He said the elbow injury he had recovered from had become niggly during the latter stages of the Super Rugby season and while he could have played it hindered his training.

 

"It was one of those things I needed to get done at some stage and that was the time to get it done," he said.

 

Starting with David Havili inside him at second five-eighths is yet another mid-field partnership being tried this season, but the two had been mates since playing New Zealand Under-20 together.

 

"I've been super-impressed with him as a player. I've always thought he's been unlucky. He's a quality player and it's awesome to see him in this environment now. Last week he was one of the standout players for me. He really proved that he deserves to be here.
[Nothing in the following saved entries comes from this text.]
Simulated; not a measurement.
{"formula": "HfCrFeAl", "space_group": "F-43m", "property": "surface energy and band edges", "of": {"face": "(1 1 1)", "terminations": ["half a plane of Cr, with Hf at 0.89 Å beneath it as cut", "half a plane of Cr, with Al at 0.89 Å beneath it as cut"]}, "method": {"name": "r²SCAN on a slab", "program": "dft"}, "notes": ["The cut leaves half of one plane on each side, and a face that ends in a whole plane can have very different values.", "The cut breaks 18.2 Cr–Fe (3.09 Å), 18.2 Hf–Al (3.09 Å), 12.1 Cr–Al (2.67 Å), 12.1 Hf–Cr (2.67 Å), 6.1 Fe–Al (2.67 Å) and 6.1 Hf–Fe (2.67 Å) bonds per nm², for the two new faces together.", "The slab's two sides differ, so its energy and stress are their means, and any pair of numbers is in the order of the terminations.", "The slab is bare and stoichiometric. A learned potential (PET-OMat) chose its cut and starting positions, from which r²SCAN relaxed it, with its middle held.", "The values leave out spin–orbit coupling.", "The remaining notes are on the crystal's structure and ground state.", "r²SCAN puts the magnetic metals Cr, Fe and Co too low in energy beside many of their compounds, so one that has been made can seem unstable, most of all where that element is among its competing phases.", "In an intermetallic compound, boride, carbide or silicide of a transition metal, the gap in r²SCAN can be too wide as well as too narrow.", "r²SCAN can choose the wrong magnetic order, or give one to a crystal that really has none."], "caution": "Some of these results are doubtful; see the notes after them.", "values": {"mean_surface_energy_J_per_m2": null, "ionisation_energy_eV": null, "electron_affinity_eV": null}, "structure": {"cell": {"a": 6.174}, "sites": [["Hf", "4a", 0, 0, 0], ["Cr", "4c", 0.25, 0.25, 0.25], ["Fe", "4d", 0.75, 0.75, 0.75], ["Al", "4b", 0.5, 0.5, 0.5]], "relaxed_in": "r²SCAN", "starting_structure": "a calculated one from the Open Quantum Materials Database", "slab": {"atoms": 48, "thickness_A": 21.4, "surface_cell": {"a": 4.37, "b": 7.56, "gamma": 90.0}}}, "ground_state": {"method": "r²SCAN", "program": "dft", "energy_above_hull_meV_per_atom": 84, "magnetic_order": "ferrimagnetic"}, "notes_on_the_results": {"notes": ["The slab, or the cell that it's set against, may not have kept the crystal's state of spins and orbitals, since the slab has under a quarter of that cell's gap. So its figures are unreliable, and none is given as a value."], "on_the_method": {"known_error": "None applies, since it gives no value."}}, "run_times": {"this_property": ["The learned potential PET-OMat, first guess at the structure, which DFT may not use (4 atoms): 9 s on 4 vCPUs (AMD EPYC).", "The learned potential PET-OMat, screening and relaxations of candidate slabs, 3 runs (at most 96 atoms): from 24 s (1 face) to 61 s (8 faces) on 16 vCPUs, summing to 1.9 min.", "r²SCAN relaxation in a fixed cell, 12 runs (spin-polarised, cell with vacuum): from 2.6 min (16 atoms, 81 k-points, 4 steps) to 2.9 h (48 atoms, 45 k-points, 6 steps) on 16 vCPUs, summing to 6.4 h.", "r²SCAN relaxation in a fixed cell, with its SCF unconverged, 4 runs (spin-polarised, cell with vacuum): from 2.2 min (16 atoms, 36 k-points) to 15 min (32 atoms, 18 k-points) on 16 vCPUs (AMD EPYC), summing to 27 min.", "r²SCAN single point, 14 runs (spin-polarised): from 1.9 min (16 atoms, 169 k-points, cell with vacuum) to 3.8 h (48 atoms, 104 k-points, cell with vacuum) on 16 vCPUs, summing to 9.0 h.", "r²SCAN single point, 9 runs (spin-polarised): from 88 s (4 atoms, 490 k-points) to 19 min (4 atoms, 3,510 k-points) on 4 vCPUs, summing to 46 min.", "r²SCAN single point, 2 runs (spin-polarised, cell with vacuum): 16 min (32 atoms, 104 k-points) and 20 min (28 atoms, 169 k-points) on 32 vCPUs.", "HSE06 single point with band energies (4 atoms, 5×5×5 k-mesh, bands at 2 k-points, spin-polarised): 39 s on 16 vCPUs (Intel Xeon).", "HSE06 single point, 4 runs (spin-polarised): from 13 s (4 atoms, 5×5×5 k-mesh) to 5.5 h (32 atoms, 15 k-points, cell with vacuum) on 16 vCPUs, summing to 7.5 h.", "r²SCAN single point with band energies, 2 runs (4 atoms, bands at 1 k-point, spin-polarised): 9 s (5×5×5 k-mesh) and 15 s (7×7×7 k-mesh) on 4 vCPUs (AMD EPYC).", "HSE06 single point, with its SCF unconverged, 5 runs (spin-polarised, cell with vacuum): from 2.4 min (20 atoms, 25 k-points) to 9.4 min (32 atoms, 15 k-points) on 16 vCPUs, summing to 28 min.", "r²SCAN single point, with its SCF unconverged (48 atoms, 104 k-points, spin-polarised, cell with vacuum): 4.7 h on 16 vCPUs (AMD EPYC).", "r²SCAN single point, out of memory (48 atoms, 104 k-points, spin-polarised, cell with vacuum): 5 s on 32 vCPUs (AMD EPYC).", "Together these used 478 vCPU-hours.", "These runs were for 4 cuts of its faces together."]}}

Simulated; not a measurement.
{"formula": "Li4Ni2OF7", "space_group": "Cm", "property": "refractive index and optical absorption", "method": {"name": "r²SCAN+U by independent particles, moved to HSE06's gap, without excitons, local fields, phonons or spin–orbit coupling", "program": "dft", "known_error": "We have no test on magnets, and in our tests on 54 other crystals with direct gaps over 1.2 eV, it missed the refractive index measured below the gap by 3% on average."}, "notes": ["The onsets share the error of HSE06's gap. In our tests on 44 magnetic insulators of 3d metals, HSE06 missed the measured gap, mostly an edge of absorption, by 0.7 eV on average, and was usually too wide.", "The remaining notes are on the crystal's structure and ground state.", "In our tests on five chlorides and bromides, the gap in r²SCAN with a U was up to 1.5 eV too narrow. We have tested no fluoride, whose gap may be several eV too narrow.", "r²SCAN+U can choose the wrong magnetic order, or give one to a crystal that really has none."], "caution": "Some of these results are doubtful; see the notes after them.", "values": {"refractive_index_at_long_wavelengths": 1.53, "electronic_permittivity": 2.33, "refractive_index_at_589_nm": 1.56, "refractive_index_at_589_nm_by_polarisation": {"perpendicular to the bc plane": 1.5, "along c": 1.54, "along b": 1.65}, "birefringence_at_long_wavelengths": 0.111, "birefringence_at_589_nm": 0.151, "abbe_number": 15, "onset_of_direct_absorption_at_1_per_μm_eV": 3.16, "onset_above_band_gap_eV": 0.2, "onset_of_direct_absorption_at_10_per_μm_eV": 3.58, "direct_absorption_at_589_nm_per_μm": 0, "efficiency_of_an_ideal_solar_cell_0.5_μm_thick_by_direct_absorption_percent": 3.4}, "structure": {"cell": {"a": 10.13, "b": 5.892, "c": 5.771, "beta": 124.35}, "sites": [["Li", "2a", 0, 0, 0], ["Li", "2a", 0.024, 0, 0.5278], ["Li", "2a", 0.3914, 0, 0.1294], ["Li", "2a", 0.6148, 0, 0.8468], ["Ni", "4b", 0.2546, 0.2571, 0.4848], ["O", "2a", 0.7358, 0, 0.2546], ["F", "2a", 0.2497, 0, 0.2486], ["F", "2a", 0.2568, 0, 0.7247], ["F", "2a", 0.7599, 0, 0.7423], ["F", "4b", 0.0161, 0.2309, 0.2676], ["F", "4b", 0.4914, 0.2669, 0.7333]], "relaxed_in": "r²SCAN+U (U = 2.4 eV on Ni)", "starting_structure": "a calculated one from the Alexandria database"}, "ground_state": {"method": "r²SCAN+U", "program": "dft", "energy_above_hull_meV_per_atom": 81, "magnetic_order": "antiferromagnetic"}, "notes_on_the_results": {"notes": ["Every transition is moved up by 1.58 eV, which makes the least direct gap 2.99 eV, as in HSE06. The band gap in HSE06 is 2.97 eV, and without phonons nothing is absorbed between the two.", "The transition across r²SCAN+U's least direct gap is forbidden or nearly so: its Kane energy 2|p|²/m is under 0.01 eV. No transition at that point up to 3.0 eV higher has a mean Kane energy of 1 eV.", "Some polarisation reaches 1 per μm at 3.03 eV, and each has done so by 3.55 eV. But they don't all reach it at once until 4.15 eV.", "Up to 10 eV, the mean ε₂, smoothed by 0.1 eV, has 6 peaks, of which the lowest in energy and the most prominent are 2.0 at 3.7 eV, 0.89 at 4.2 eV, 0.72 at 6.9 eV and 1.3 at 9.2 eV.", "Sunlight (AM1.5G) offers 2.1 mA/cm² above the band gap of 2.97 eV, of which a film 500 nm thick on a mirror, with no reflection at its front, absorbs 1.4. With only the radiative loss of a perfect absorber with that gap, a film's efficiency would be 3.4%. That is as uncertain as the absorption near the edge.", "The shift exceeds the gap that it corrects, so the strength of the absorption near the edge is uncertain. Where that absorption is strong, the index is uncertain too, even at long wavelengths. In a magnet one shift for all transitions is crude, and those within an ion's own shell, which colour many such crystals, are missing."]}, "run_times": {"this_property": ["HSE06 single point with band energies (28 atoms, 24 k-points, bands at 4 k-points, spin-polarised): 82 s on 16 vCPUs (Intel Xeon).", "r²SCAN+U single point with independent-particle optics (28 atoms, 160 k-points, 80-point k-mesh for the optics, 192 bands, k·p interpolation between the k-points, spin-polarised): 6.0 min on 16 vCPUs (Intel Xeon).", "r²SCAN+U single point with independent-particle optics (28 atoms, 160 k-points, 1 k-point for the optics, 55 empty bands, spin-polarised): 3.0 min on 16 vCPUs (Intel Xeon).", "Together these used 2.8 vCPU-hours."]}}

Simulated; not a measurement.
{"formula": "YCo4B", "space_group": "P6/mmm", "property": "surface energy and work function", "of": {"face": "(1 0 -1 1)", "termination": "half a plane of Y, with Co at 0.63 Å beneath it as cut"}, "method": {"name": "r²SCAN on a slab", "program": "dft", "known_error": "In our r²SCAN tests on four faces of Fe and Ni, work functions were 0.25 to 1.0 eV too low, and Fe's mean surface energy matched measurement; other magnets' are untested."}, "notes": ["The slab was started in the crystal's magnetic order, and no other was tried at the face.", "The surface stress is rough: in our test on one face of a metal, it went from 0.8 to 1.9 N/m with the mesh and the thickness.", "The moments are sizes, for each element's outermost atoms, however deep those lie. Each is within a sphere whose radius is about 0.4 of its atom's shortest bond, so a change in that bond at the face changes the value by that alone.", "The cut leaves half of one plane on each side, and a face that ends in a whole plane can have very different values.", "The cut breaks 29.9 Y–Co (2.88 to 3.18 Å), 24.9 Co–Co (2.40 to 2.92 Å), 7.5 Y–B (2.85 to 2.92 Å), 5.0 Co–B (2.04 Å) and 2.5 Y–Y (3.38 Å) bonds per nm², for the two new faces together.", "The slab is bare and stoichiometric. A learned potential (PET-OMat) chose its cut and starting positions, from which r²SCAN relaxed it, with its middle held. A reconstruction may have been missed, and no other thickness was tried.", "The remaining notes are on the crystal's structure and ground state.", "r²SCAN puts the magnetic metals Cr, Fe and Co too low in energy beside many of their compounds, so one that has been made can seem unstable, most of all where that element is among its competing phases.", "r²SCAN can give a metal moments that are too large, or that the real one lacks, and can choose the wrong order."], "caution": "The crystal's structure or ground state is in some doubt; see the notes after the results.", "values": {"surface_energy_J_per_m2": 2.18, "work_function_eV": 3.77, "tensile_surface_stress_averaged_over_directions_N_per_m": 0.9, "outer_atoms_move_out_from_slab_middle_A": {"Y": -0.03}, "moment_within_spheres_of_topmost_atoms_μB": {"Co": 1.9}, "their_moment_within_spheres_in_the_crystal_μB": {"Co": 1.92}}, "structure": {"cell": {"a": 5.023, "c": 6.759}, "sites": [["Y", "1a", 0, 0, 0], ["Y", "1b", 0, 0, 0.5], ["Co", "2c", "1/3", "2/3", 0], ["Co", "6i", 0.5, 0, 0.2859], ["B", "2d", "1/3", "2/3", 0.5]], "relaxed_in": "r²SCAN", "starting_structure": "a measured one from the Crystallography Open Database", "slab": {"atoms": 72, "thickness_A": 11.0, "surface_cell": {"a": 4.99, "b": 16.11, "gamma": 89.3}}}, "ground_state": {"method": "r²SCAN", "program": "dft", "energy_above_hull_meV_per_atom": 57, "magnetic_order": "ferromagnetic", "kind_of_order_is_decided_in_this_method": false}, "notes_on_the_results": {"notes": ["Another cut of this face gives 2.19 J/m², as the mean of its two sides.", "The remaining notes are on the crystal's structure and ground state.", "The magnetic order is undecided, since no other order was obtained on this structure.", "A distortion to a lower symmetry strains the crystal by up to 1.4% and shifts atoms by up to 0.03 Å, which is averaged out in the structure that is given."]}, "run_times": {"this_property": ["The learned potential PET-OMat, first guess at the structure, which DFT may not use (12 atoms): 12 s on 4 vCPUs (AMD EPYC).", "The learned potential PET-OMat, screening and relaxations of candidate slabs, 3 runs (at most 96 atoms): from 70 s (1 face) to 3.8 min (12 faces) on 16 vCPUs, summing to 6.3 min.", "r²SCAN relaxation in a fixed cell, 4 runs (spin-polarised, cell with vacuum): from 75 s (24 atoms, 64 k-points, 5 steps) to 7.1 min (72 atoms, 24 k-points, 5 steps) on 16 vCPUs (AMD EPYC), summing to 18 min.", "r²SCAN single point, 8 runs (spin-polarised): from 33 s (12 atoms, 1,210 k-points) to 8.8 min (72 atoms, 44 k-points, cell with vacuum) on 16 vCPUs (AMD EPYC), summing to 21 min.", "Together these used 12 vCPU-hours.", "These runs were for 4 cuts of its faces together."]}}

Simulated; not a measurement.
{"formula": "LaLu0.5Sc0.5O3", "space_group": "Pnma", "property": "random alloy", "of": {"alloy": "LaLu1-xScxO3", "x": 0.5}, "method": {"name": "r²SCAN on a special quasirandom cell of 120 atoms, at 0 K and without the entropy of mixing; the gap is HSE06's without spin–orbit coupling, self-consistent on one k-point, plus what a dense mesh adds in the end members, and with degenerate band edges averaged", "program": "The DFT code, and icet 4.0 for the arrangement", "known_error": "In our tests on crystals other than halides to which it gave 4 to 6 eV, HSE06 missed 14 measured band gaps by 0.4 eV on average, nearly always too narrow, and 28 edges of absorption by as much, either way; in 15 alloys, mostly of tetrahedral semiconductors, its bowing was 0.2 eV off on average."}, "notes": ["A point with no name holds a band edge of an end member, and in the alloy may lie on a valley's slope.", "The distances are means over each shared site's 6 nearest atoms.", "Coordinates of k are in the reciprocal axes of the conventional cell."], "structure": {"cell": {"a": 5.91, "b": 8.234, "c": 5.748}, "sites": [["La", "4c", 0.0474, 0.25, 0.4873], [{"Lu": 0.5, "Sc": 0.5}, "4a", 0, 0, 0], ["O", "4c", 0.4582, 0.25, 0.6095], ["O", "8d", 0.1998, 0.5581, 0.699]], "relaxed_in": "r²SCAN", "starting_structure": "one between the relaxed LaLuO3 and LaScO3, both begun in the structure of LaLuO3, which is a calculated one from the Materials Project"}, "values": {"band_gap_eV": 5.96, "band_gap_with_spin_orbit_eV": 5.73, "gap_type": "direct", "valence_top_at": "Γ", "conduction_bottom_at": "Γ", "gaps_to_the_conduction_edge_at_other_points_eV": {"near k = (0.05, 0.04, 0.25)": 6.01, "zone-boundary point k = (0.5, 0, 0.5)": 6.39}, "bowing_at_this_x_eV": 0.6, "bowing_with_spin_orbit_eV": 1.08, "end_members_gaps_in_this_structure_eV": {"LaLuO3": 6.32, "LaScO3": 5.85}, "mixing_energy_meV_per_atom": 7.6, "interaction_parameter_eV_per_shared_site": 0.152, "formation_energy_eV_per_atom": -3.8, "density_g_per_cm3": 7.05, "volume_Å3_per_atom": 13.99, "volume_above_vegards_law_percent": 0.1, "mean_nearest_neighbour_distances_Å": {"Lu–O": 2.2, "Sc–O": 2.12}}, "ground_state": {"method": "r²SCAN", "program": "dft", "energy_above_hull_meV_per_atom": 8}, "notes_on_the_results": {"notes": ["The gap with spin–orbit coupling is HSE06's, less the 0.23 eV that the coupling takes from r²SCAN's gap in this cell.", "The structure is the supercell's average, in LaLuO3's symmetry, and the atoms lie up to 0.11 Å from its sites. A learned potential took the relaxation's first steps, and DFT finished it.", "The formation energy is relative to double hcp La, hcp Lu (ferromagnetic in r²SCAN, unlike the real metal; the moments lower that metal by about 25 meV per Lu atom), hcp Sc (ferromagnetic in r²SCAN, unlike the real metal; the moments lower that metal by about 40 meV per Sc atom) and O₂ molecules."]}, "run_times": {"this_property": ["r²SCAN single point, 2 runs (20 atoms): 12 s (36 k-points, spin-polarised) and 17 s (144 k-points) on 4 vCPUs (AMD EPYC).", "r²SCAN relaxation (20 atoms, 36 k-points, 6 steps): 9 s on 16 vCPUs (AMD EPYC).", "r²SCAN single point with band energies (20 atoms, 36 k-points, bands at 72 k-points): 15 s on 16 vCPUs (AMD EPYC).", "r²SCAN single point with band energies (20 atoms, 36 k-points, bands at 4 k-points): 35 s on 4 vCPUs (Intel Xeon).", "The learned potential PET-MAD, first guess at the structure, which DFT may not use (20 atoms): 19 s on 4 vCPUs (AMD EPYC).", "r²SCAN single point, 4 runs (20 atoms): from 16 s (36 k-points, spin-polarised) to 25 s (48 k-points) on 4 vCPUs (AMD EPYC), summing to 82 s.", "r²SCAN relaxation (20 atoms, 36 k-points, 5 steps): 16 s on 4 vCPUs (AMD EPYC).", "r²SCAN relaxation (120 atoms, 2×2×2 k-mesh, 5 steps): 2.5 min on 16 vCPUs (AMD EPYC).", "r²SCAN single point with band energies, 2 runs: 9 s (20 atoms, 36 k-points, bands at 72 k-points) and 65 s (120 atoms, 1 k-point, bands at 7 k-points) on 16 vCPUs (AMD EPYC).", "r²SCAN single point with band energies, 4 runs (20 atoms): from 7 s (6 k-points, bands at 4 k-points) to 15 s (36 k-points, bands at 19 k-points) on 4 vCPUs (AMD EPYC), summing to 43 s.", "The learned potential PET-MAD, relaxations of the shaken end members, with the choice of their supercell (120 atoms): 88 s on 4 vCPUs (AMD EPYC).", "HSE06 single point with band energies, 4 runs (20 atoms, bands at 4 k-points): from 21 s (24 k-points) to 32 s (6 k-points) on 16 vCPUs (AMD EPYC), summing to 1.8 min.", "icet and the learned potential PET-MAD, search for a special quasirandom structure, and its relaxation to start DFT from (120 atoms): 1.8 min on 4 vCPUs (AMD EPYC).", "r²SCAN+SOC single point with band energies, 2 runs (20 atoms, 6 k-points, bands at 4 k-points): 22 to 25 s each on 4 vCPUs (AMD EPYC).", "r²SCAN+SOC single point with band energies (120 atoms, 1 k-point, bands at 1 k-point): 1.7 min on 16 vCPUs (AMD EPYC).", "HSE06 single point with unfolded bands (120 atoms, 1 k-point, bands at 4 k-points): 70 min on 16 vCPUs (AMD EPYC).", "Together these used 21 vCPU-hours.", "Its runs, timed or not, include those on its pure end members."]}}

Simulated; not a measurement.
{"material": "amorphous Ga₂₄Sb₉Se₆₇", "nominal_atomic_percent": {"Ga": 24.0, "Sb": 9.0, "Se": 67.0}, "how_its_cells_were_made": "A learned potential (a NEP) cooled 6 melts of about 100 atoms (starting temperature 1200 K) at 0.7 K/ps, under 0.3 GPa, and another, PET-MAD, annealed them. VASP, in r²SCAN+rVV10 without spin, then relaxed each glass's atoms and volume at 0 K. The melts were cooled under a load, which was chosen to bring six trial glasses near their measured densities. So fast a quench leaves more disorder than a real glass has, and the composition may really crystallise or unmix.", "cell": "Number 2 of 6. One cell's values scatter about the glass's.", "atoms_in_the_cell": {"Ga": 25, "Sb": 9, "Se": 69}, "structure": {"method": "A learned potential's quench, last relaxed in r²SCAN+rVV10 by our DFT code.", "cubic_cell_side_angstrom": 14.272, "positions_angstrom": {"Ga": [[4.76, 1.65, 3.2], [9.13, 11.13, 8.37], [1.62, 13.31, 3.43], [0.87, 6.15, 5.04], [3.85, 5.34, 2.53], [9.53, 3.54, 3.77], [5.09, 1.04, 11.05], [13.3, 8.92, 6.65], [13.12, 12.08, 7.89], [0.91, 11.05, 5.24], [3.85, 1.55, 7.2], [3.85, 4.82, 5.81], [0.36, 0.31, 5.99], [4.36, 3.01, 0.01], [8.94, 0.4, 9.57], [1.82, 3.19, 11.67], [12.16, 3.97, 5.49], [12.95, 3.5, 13.46], [9.35, 11.03, 2.87], [12.58, 5.24, 2.51], [11.72, 8.73, 1.16], [6.68, 9.38, 0.94], [2.32, 0.13, 13.08], [10.1, 7.81, 8.17], [6.34, 12.96, 8.49]], "Sb": [[8.55, 0.29, 2.76], [8.41, 7.85, 4.07], [3.73, 10.81, 14.09], [2.03, 8.25, 12.21], [7.22, 2.51, 6.36], [13.88, 2.98, 8.92], [9.85, 6.02, 14.23], [0.27, 11.67, 11.83], [10.18, 3.1, 11.53]], "Se": [[3.19, 3.42, 3.84], [1.0, 3.97, 13.86], [2.23, 1.81, 0.76], [5.71, 9.37, 13.09], [7.69, 5.62, 12.77], [12.87, 0.12, 7.6], [1.58, 2.28, 6.82], [13.3, 6.91, 1.04], [13.88, 9.12, 11.95], [11.65, 5.28, 12.36], [10.77, 5.6, 4.06], [7.24, 4.02, 4.32], [10.09, 8.53, 13.71], [1.41, 9.52, 7.12], [7.92, 10.43, 10.3], [10.69, 9.1, 3.4], [13.98, 0.4, 3.7], [12.73, 4.91, 7.58], [4.6, 13.78, 12.8], [3.48, 14.17, 2.08], [9.33, 7.81, 10.47], [2.08, 5.79, 7.0], [4.35, 5.39, 0.31], [10.38, 13.05, 3.55], [5.67, 11.17, 7.09], [2.9, 10.68, 11.59], [11.44, 11.22, 9.49], [9.53, 9.59, 6.63], [1.33, 0.94, 11.09], [8.52, 5.55, 10.57], [4.84, 6.63, 4.44], [0.95, 4.78, 10.15], [7.24, 12.68, 10.73], [10.71, 2.08, 5.23], [10.22, 12.88, 12.64], [4.29, 3.26, 11.83], [12.45, 1.81, 11.92], [6.19, 2.14, 1.33], [7.23, 1.89, 10.41], [14.17, 4.13, 3.99], [9.71, 2.74, 1.39], [4.1, 8.13, 8.51], [7.41, 7.24, 1.8], [5.45, 10.37, 2.76], [5.13, 3.66, 7.53], [2.24, 13.02, 5.84], [7.31, 10.35, 4.23], [10.34, 2.41, 9.02], [2.19, 8.8, 0.44], [12.1, 2.94, 1.49], [9.09, 5.73, 7.41], [11.9, 11.15, 13.02], [2.65, 7.22, 3.53], [5.45, 0.68, 5.35], [7.39, 13.22, 0.91], [4.46, 10.4, 8.97], [8.58, 11.1, 0.59], [1.01, 12.67, 14.11], [11.11, 13.49, 10.56], [12.75, 11.12, 5.72], [0.99, 11.27, 8.68], [5.85, 6.87, 9.39], [8.61, 13.42, 7.49], [4.24, 14.23, 8.96], [6.98, 6.74, 7.23], [12.39, 8.33, 8.72], [13.53, 7.79, 4.62], [1.32, 10.95, 2.94], [12.65, 10.98, 0.97]]}}, "density": {"method": "The volume that VASP's r²SCAN+rVV10 gave after the learned potential's quench.", "known_error": "It was about 4% under the measured density in 32 chalcogenide glasses and films.", "g_per_cm3": 4.73}, "thermal_conductivity": {"method": "Calculated by the harmonic theory of Allen and Feldman, in r²SCAN+rVV10 without spin, by our plane-wave PAW DFT code. That relaxed the cell's atoms again at its volume, to 0.003 eV/Å, and found its force constants by perturbation theory, at 420 eV and Γ. They were interpolated to 4×4×4 wavevectors, with the long-ranged forces of the Born charges. A mode's diffusivity sums its couplings to the others by the heat flux, and we gave that sum's delta function a Gaussian's standard deviation of 0.39 meV, which is four spacings of the lower half of the modes. The modes have Bose–Einstein statistics, and the structure is frozen at every temperature. Anharmonicity, the long free paths of sound waves, any electrons' heat and a film's interfaces are left out.", "known_error": "It usually reads low, and it failed its check on changes. For about 35 chalcogenide glasses and films at room temperature, it gave a median of about 0.75 of the measured value, and 0.6 to 1.15 for eight in ten. Most bulk selenides read about 0.7, as did Ge₂Sb₂Te₅, the best-measured film, while one laboratory's films and two Te-rich glasses mostly read high. It followed the changes among bulk Ge–Ga–Se glasses, but among like tellurides it did worse than assuming none. Other temperatures are unchecked, and many such glasses soften or crystallise below 600 K.", "at_300_k_w_per_m_k": 0.154, "along_x_y_and_z_at_300_k_w_per_m_k": [0.172, 0.145, 0.146], "by_temperature_w_per_m_k": {"100 K": 0.136, "150 K": 0.146, "200 K": 0.151, "250 K": 0.153, "300 K": 0.154, "400 K": 0.156, "500 K": 0.156, "600 K": 0.157}}, "dielectric_response": {"method": "Perturbation theory in r²SCAN+rVV10 by our DFT code, on one shifted k-point, with the ions' part from the harmonic modes at Γ. One soft mode can dominate that part in a cell.", "known_error": "These weren't checked against measurements, and defect levels in a quenched cell's gap can inflate them. In 99 chalcogenide cells the electronic constant was a median 6% above that of a method in VASP, and the static one 9%. In this cell, the program warned that the k-points may be too few for this response.", "electronic_dielectric_constant": 7.93, "static_dielectric_constant": 14.2, "mean_born_charges_e": {"Ga": 2.48, "Sb": 2.73, "Se": -1.26}}, "run_times": ["r²SCAN+rVV10 relaxation, perturbation theory with a field and Allen–Feldman sums in our DFT code (103 atoms): 3,547 s on 16 vCPUs (AMD EPYC)."]}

I'm looking forward to going out there and partnering up with him," he said.

 

Savea said it was refreshing to be playing again after battling with his knee and he had been guilty of trying to rush his return, and it was a case of believing in the process.

 


He said he had found passion in the little things around the game: training again, and running around with his teammates.

 

It didn't matter that he would be playing on the openside flank, he said, the big thing was pulling on the All Blacks' jersey again.

 

"I'm just grateful to be named in the team and to run out, I'm stoked," he said.

 

The Fijians were fine athletes and physical competitors and had come firing at the All Blacks in the first Test. Savea said that was good for the All Blacks because they were also a physical team.

 

"We want to go out and stamp our mark as well. Pretty much their whole team is powerful and strong, but I back my boys too, and our boys are powerful too. It should be a good Test match," he said.

 

 

The quality Fiji had at the breakdown was all 15 of their players knew how to jackal and go over the ball. They got extremely low and were strong.

 

"For us, it's about the ball carriers doing their job there and our cleaners being in there and not giving the opportunity to be over the ball. If we can stop them from getting penalties or turnovers then it will help our game on the attack side," he said.

 

Savea said it was special being involved in playing the Pacific sides and seeing Manu Samoa playing the Maori All Blacks.

 

"What I take most out of the games is when we connect afterwards and see the lads changing jerseys and sharing a bit of kava after the game. I'm fond of the island nations and brothers and uplifting them. I know deep down if those teams are firing our game as a whole in the world becomes a spectacle and a lot more people want to watch that," he said.